» **Task requirements**
In the entries below, find the line with "the titanium vanadium" and the line with "the lutetium yttrium". Reproduce those two lines and every line between them exactly, and nothing more.

[Stored data]
- Opening Delimiter -
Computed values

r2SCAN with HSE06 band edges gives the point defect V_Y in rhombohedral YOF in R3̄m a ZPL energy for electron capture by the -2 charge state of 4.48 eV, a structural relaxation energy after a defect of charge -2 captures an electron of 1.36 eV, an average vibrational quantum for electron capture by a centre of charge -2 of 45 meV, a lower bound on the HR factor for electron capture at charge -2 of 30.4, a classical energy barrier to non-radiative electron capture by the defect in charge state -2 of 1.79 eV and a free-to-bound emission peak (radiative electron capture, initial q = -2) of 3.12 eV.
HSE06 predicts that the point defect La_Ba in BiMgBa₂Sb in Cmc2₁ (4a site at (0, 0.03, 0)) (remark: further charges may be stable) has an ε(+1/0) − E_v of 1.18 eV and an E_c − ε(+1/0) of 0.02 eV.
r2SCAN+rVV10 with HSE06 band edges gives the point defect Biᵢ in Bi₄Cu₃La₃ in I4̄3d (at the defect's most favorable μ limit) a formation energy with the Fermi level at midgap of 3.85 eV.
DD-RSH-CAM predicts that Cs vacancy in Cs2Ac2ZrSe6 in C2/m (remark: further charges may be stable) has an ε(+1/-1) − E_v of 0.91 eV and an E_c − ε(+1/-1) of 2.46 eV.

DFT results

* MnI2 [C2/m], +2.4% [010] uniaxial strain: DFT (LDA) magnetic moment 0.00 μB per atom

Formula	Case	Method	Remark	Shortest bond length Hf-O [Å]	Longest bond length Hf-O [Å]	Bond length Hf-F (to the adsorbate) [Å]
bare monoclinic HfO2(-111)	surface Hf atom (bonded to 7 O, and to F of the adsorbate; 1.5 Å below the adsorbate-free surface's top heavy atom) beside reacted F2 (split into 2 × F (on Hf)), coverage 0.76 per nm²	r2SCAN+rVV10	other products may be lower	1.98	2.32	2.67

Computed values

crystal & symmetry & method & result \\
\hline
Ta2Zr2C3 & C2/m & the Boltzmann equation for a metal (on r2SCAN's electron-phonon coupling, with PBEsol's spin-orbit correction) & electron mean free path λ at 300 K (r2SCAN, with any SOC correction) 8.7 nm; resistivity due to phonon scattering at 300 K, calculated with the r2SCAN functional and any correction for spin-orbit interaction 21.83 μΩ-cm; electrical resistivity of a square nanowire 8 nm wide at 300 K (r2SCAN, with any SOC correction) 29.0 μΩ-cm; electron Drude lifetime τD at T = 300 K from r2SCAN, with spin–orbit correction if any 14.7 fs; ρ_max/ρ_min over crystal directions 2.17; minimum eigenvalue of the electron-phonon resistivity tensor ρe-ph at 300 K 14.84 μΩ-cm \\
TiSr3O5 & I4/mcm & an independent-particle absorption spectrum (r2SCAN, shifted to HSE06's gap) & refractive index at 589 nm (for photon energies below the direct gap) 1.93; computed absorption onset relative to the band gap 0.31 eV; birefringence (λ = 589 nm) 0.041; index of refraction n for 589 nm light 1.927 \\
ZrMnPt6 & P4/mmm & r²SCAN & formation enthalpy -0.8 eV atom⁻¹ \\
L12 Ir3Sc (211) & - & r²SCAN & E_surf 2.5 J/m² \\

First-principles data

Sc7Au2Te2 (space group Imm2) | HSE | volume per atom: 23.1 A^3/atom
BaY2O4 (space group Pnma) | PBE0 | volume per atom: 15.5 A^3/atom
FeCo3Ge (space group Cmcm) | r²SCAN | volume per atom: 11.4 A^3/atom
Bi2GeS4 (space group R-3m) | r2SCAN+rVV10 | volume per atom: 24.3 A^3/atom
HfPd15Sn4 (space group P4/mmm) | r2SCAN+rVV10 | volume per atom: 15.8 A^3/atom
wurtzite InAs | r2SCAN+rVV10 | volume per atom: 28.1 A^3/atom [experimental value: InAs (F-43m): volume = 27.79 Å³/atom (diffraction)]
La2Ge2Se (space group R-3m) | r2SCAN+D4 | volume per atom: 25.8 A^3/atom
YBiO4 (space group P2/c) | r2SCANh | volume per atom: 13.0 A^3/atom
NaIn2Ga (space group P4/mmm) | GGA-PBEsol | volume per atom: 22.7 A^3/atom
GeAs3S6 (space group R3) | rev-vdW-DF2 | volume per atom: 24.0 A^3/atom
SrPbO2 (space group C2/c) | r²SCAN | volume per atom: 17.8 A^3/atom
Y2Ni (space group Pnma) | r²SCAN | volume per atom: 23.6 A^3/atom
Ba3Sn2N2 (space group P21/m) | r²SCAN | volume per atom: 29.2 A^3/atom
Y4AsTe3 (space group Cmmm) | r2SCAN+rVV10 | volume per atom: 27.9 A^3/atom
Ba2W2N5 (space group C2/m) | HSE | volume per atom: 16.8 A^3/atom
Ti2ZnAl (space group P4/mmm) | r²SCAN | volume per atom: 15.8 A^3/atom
- Closing Delimiter -
- Opening Delimiter -
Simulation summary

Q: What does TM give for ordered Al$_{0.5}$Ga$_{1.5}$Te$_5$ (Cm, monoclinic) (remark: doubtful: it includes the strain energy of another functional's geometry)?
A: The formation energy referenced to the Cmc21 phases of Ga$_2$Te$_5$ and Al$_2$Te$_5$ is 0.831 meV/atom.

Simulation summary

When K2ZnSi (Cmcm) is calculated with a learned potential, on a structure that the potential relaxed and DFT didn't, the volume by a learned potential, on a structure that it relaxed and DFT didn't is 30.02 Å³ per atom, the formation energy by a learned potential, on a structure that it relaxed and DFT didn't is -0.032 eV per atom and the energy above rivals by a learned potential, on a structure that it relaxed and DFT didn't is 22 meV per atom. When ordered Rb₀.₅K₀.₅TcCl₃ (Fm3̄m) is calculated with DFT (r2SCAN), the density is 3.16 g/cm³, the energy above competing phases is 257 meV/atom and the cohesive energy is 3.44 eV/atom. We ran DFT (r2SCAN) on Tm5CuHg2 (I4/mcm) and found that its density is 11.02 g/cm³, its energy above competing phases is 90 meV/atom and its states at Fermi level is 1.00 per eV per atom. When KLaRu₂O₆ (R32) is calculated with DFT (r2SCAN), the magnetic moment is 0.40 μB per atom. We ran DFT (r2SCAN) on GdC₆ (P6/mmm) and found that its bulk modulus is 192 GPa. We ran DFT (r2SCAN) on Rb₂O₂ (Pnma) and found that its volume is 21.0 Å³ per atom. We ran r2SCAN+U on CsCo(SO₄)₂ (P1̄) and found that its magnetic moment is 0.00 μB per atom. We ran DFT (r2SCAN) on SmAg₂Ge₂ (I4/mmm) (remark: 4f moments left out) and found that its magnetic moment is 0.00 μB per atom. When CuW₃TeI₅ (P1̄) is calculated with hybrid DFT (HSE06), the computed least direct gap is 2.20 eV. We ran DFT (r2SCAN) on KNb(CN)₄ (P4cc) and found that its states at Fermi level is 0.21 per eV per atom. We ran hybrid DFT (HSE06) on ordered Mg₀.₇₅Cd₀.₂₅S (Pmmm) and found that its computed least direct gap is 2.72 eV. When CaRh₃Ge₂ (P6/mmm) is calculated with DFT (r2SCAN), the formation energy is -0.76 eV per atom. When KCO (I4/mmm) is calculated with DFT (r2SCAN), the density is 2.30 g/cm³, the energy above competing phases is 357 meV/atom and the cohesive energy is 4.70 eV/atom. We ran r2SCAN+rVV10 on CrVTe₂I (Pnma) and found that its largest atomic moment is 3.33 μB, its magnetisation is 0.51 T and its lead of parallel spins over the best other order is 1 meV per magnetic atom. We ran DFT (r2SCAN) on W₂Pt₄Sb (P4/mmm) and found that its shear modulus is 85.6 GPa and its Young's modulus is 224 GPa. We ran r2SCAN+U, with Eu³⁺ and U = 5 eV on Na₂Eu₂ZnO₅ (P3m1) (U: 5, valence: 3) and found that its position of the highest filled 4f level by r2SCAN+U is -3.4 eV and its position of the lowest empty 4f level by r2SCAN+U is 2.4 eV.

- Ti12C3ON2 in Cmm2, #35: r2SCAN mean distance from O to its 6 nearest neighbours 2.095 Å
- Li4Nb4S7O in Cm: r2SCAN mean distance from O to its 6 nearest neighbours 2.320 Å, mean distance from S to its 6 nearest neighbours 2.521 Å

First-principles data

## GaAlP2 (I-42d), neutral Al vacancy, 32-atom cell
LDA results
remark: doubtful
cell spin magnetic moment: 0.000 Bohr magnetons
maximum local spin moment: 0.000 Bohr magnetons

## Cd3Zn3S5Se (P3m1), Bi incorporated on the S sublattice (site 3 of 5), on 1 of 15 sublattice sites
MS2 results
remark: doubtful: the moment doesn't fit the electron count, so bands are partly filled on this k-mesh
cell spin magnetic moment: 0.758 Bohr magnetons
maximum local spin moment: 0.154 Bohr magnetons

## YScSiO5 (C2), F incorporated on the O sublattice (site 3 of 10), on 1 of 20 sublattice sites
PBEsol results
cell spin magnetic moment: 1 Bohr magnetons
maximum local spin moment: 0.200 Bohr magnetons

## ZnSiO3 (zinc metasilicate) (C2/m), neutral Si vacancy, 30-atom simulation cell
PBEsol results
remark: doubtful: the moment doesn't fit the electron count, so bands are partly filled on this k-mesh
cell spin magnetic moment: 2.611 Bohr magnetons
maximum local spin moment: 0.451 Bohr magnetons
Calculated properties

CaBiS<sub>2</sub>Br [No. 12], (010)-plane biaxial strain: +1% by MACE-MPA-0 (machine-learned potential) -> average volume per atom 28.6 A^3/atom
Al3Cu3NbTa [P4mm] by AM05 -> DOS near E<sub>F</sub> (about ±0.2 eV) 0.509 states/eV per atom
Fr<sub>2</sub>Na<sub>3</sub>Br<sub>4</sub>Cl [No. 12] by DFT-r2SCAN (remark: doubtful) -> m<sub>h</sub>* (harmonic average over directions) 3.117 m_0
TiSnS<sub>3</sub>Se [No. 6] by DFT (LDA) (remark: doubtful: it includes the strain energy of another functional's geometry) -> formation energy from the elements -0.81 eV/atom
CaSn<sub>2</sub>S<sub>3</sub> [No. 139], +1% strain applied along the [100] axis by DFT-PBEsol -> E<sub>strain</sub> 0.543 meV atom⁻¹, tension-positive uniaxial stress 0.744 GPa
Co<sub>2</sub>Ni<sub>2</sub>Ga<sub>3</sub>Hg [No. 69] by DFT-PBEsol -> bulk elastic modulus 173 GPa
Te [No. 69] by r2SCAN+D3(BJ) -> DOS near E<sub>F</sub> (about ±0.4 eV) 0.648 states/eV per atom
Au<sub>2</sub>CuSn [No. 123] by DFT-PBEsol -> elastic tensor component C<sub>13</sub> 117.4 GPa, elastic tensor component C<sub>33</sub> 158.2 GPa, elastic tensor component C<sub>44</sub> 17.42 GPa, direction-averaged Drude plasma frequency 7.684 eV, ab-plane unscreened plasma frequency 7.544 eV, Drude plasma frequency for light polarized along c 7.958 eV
- Closing Delimiter -
- Opening Delimiter -
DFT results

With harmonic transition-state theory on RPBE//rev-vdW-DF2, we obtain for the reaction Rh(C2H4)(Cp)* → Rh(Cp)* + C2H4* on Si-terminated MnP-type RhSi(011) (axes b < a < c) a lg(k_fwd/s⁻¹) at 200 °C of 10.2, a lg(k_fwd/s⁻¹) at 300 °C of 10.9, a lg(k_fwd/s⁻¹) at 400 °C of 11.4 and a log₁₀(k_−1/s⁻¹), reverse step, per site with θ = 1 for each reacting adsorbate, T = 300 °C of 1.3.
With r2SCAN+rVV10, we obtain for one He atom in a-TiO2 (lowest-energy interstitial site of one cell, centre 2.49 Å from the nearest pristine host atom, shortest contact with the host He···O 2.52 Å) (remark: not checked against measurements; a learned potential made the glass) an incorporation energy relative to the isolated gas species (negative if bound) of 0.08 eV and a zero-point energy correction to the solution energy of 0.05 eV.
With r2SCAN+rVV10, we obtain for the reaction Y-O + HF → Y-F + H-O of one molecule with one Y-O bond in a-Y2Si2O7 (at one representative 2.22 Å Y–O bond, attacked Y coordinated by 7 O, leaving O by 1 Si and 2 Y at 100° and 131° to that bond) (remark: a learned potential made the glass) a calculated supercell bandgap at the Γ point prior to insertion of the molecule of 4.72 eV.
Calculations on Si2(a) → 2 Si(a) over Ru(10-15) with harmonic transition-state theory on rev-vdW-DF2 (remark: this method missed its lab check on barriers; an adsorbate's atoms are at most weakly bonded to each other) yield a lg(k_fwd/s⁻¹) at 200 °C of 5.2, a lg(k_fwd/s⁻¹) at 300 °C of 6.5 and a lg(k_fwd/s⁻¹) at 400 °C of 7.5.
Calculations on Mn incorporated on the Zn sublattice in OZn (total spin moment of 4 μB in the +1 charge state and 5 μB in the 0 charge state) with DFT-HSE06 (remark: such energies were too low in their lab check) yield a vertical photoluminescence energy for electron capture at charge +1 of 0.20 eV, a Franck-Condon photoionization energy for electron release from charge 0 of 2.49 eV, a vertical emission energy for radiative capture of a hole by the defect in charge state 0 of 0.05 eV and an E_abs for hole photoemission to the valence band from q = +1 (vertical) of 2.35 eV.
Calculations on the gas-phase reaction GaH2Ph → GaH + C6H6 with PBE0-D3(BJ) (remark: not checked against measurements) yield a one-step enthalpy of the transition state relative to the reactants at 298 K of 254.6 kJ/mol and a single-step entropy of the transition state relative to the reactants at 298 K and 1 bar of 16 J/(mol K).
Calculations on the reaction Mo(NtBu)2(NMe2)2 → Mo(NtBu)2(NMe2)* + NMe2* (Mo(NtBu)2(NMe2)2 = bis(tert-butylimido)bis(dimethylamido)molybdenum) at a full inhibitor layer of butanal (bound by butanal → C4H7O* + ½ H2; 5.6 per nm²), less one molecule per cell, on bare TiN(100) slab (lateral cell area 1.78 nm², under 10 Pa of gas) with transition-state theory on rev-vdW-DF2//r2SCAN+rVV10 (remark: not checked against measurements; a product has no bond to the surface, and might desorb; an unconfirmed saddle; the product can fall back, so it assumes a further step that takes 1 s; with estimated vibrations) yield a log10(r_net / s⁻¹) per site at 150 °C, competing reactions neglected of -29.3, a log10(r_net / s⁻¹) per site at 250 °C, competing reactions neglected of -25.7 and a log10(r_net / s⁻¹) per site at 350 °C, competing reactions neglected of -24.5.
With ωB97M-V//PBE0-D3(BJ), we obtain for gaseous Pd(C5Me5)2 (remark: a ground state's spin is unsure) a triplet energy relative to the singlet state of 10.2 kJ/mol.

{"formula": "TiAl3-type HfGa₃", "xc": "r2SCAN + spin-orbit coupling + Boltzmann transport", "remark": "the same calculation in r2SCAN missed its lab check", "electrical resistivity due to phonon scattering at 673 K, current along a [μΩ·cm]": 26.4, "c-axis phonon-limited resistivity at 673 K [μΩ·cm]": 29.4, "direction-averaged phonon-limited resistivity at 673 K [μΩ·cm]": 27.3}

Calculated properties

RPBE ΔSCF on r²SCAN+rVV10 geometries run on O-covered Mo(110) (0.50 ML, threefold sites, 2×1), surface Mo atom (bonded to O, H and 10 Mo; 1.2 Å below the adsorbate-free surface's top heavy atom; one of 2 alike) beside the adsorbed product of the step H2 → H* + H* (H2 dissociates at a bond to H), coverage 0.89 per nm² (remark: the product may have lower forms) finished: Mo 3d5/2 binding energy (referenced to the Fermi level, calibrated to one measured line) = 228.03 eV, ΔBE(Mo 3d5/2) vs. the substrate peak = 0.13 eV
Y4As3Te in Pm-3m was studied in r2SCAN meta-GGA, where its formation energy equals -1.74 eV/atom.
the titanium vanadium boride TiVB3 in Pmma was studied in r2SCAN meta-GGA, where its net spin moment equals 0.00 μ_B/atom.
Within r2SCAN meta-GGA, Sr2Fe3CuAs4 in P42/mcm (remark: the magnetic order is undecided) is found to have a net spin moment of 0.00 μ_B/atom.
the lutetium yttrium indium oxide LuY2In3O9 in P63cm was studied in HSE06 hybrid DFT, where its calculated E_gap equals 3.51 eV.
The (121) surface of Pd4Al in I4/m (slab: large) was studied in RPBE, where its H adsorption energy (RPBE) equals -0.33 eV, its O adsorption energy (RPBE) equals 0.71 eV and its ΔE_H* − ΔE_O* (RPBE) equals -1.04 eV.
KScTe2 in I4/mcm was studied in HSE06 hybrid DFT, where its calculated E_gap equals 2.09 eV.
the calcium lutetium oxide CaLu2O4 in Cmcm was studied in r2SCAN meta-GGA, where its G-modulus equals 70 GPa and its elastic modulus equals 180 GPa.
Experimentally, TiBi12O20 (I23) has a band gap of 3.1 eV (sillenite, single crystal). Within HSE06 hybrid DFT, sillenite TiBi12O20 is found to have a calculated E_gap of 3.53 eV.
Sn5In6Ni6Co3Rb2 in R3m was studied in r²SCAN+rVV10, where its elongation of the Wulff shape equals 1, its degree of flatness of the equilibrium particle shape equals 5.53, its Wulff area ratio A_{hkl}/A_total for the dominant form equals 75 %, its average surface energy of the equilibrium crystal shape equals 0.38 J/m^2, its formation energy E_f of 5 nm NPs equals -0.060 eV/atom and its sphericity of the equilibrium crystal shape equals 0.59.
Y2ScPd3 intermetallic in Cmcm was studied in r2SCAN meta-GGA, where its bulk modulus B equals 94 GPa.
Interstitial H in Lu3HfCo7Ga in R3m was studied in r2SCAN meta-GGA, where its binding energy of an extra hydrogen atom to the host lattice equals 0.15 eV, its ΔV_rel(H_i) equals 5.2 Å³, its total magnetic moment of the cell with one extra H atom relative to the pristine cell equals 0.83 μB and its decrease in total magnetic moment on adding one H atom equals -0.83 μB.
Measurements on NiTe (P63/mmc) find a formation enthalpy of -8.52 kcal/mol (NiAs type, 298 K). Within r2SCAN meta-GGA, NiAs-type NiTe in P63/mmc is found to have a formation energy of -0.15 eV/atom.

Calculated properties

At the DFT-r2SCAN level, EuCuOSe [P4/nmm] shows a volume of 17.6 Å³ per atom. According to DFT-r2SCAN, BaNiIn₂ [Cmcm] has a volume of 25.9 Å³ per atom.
- Closing Delimiter -
» **Answer for the task**
the titanium vanadium boride TiVB3 in Pmma was studied in r2SCAN meta-GGA, where its net spin moment equals 0.00 μ_B/atom.
Within r2SCAN meta-GGA, Sr2Fe3CuAs4 in P42/mcm (remark: the magnetic order is undecided) is found to have a net spin moment of 0.00 μ_B/atom.
the lutetium yttrium indium oxide LuY2In3O9 in P63cm was studied in HSE06 hybrid DFT, where its calculated E_gap equals 3.51 eV.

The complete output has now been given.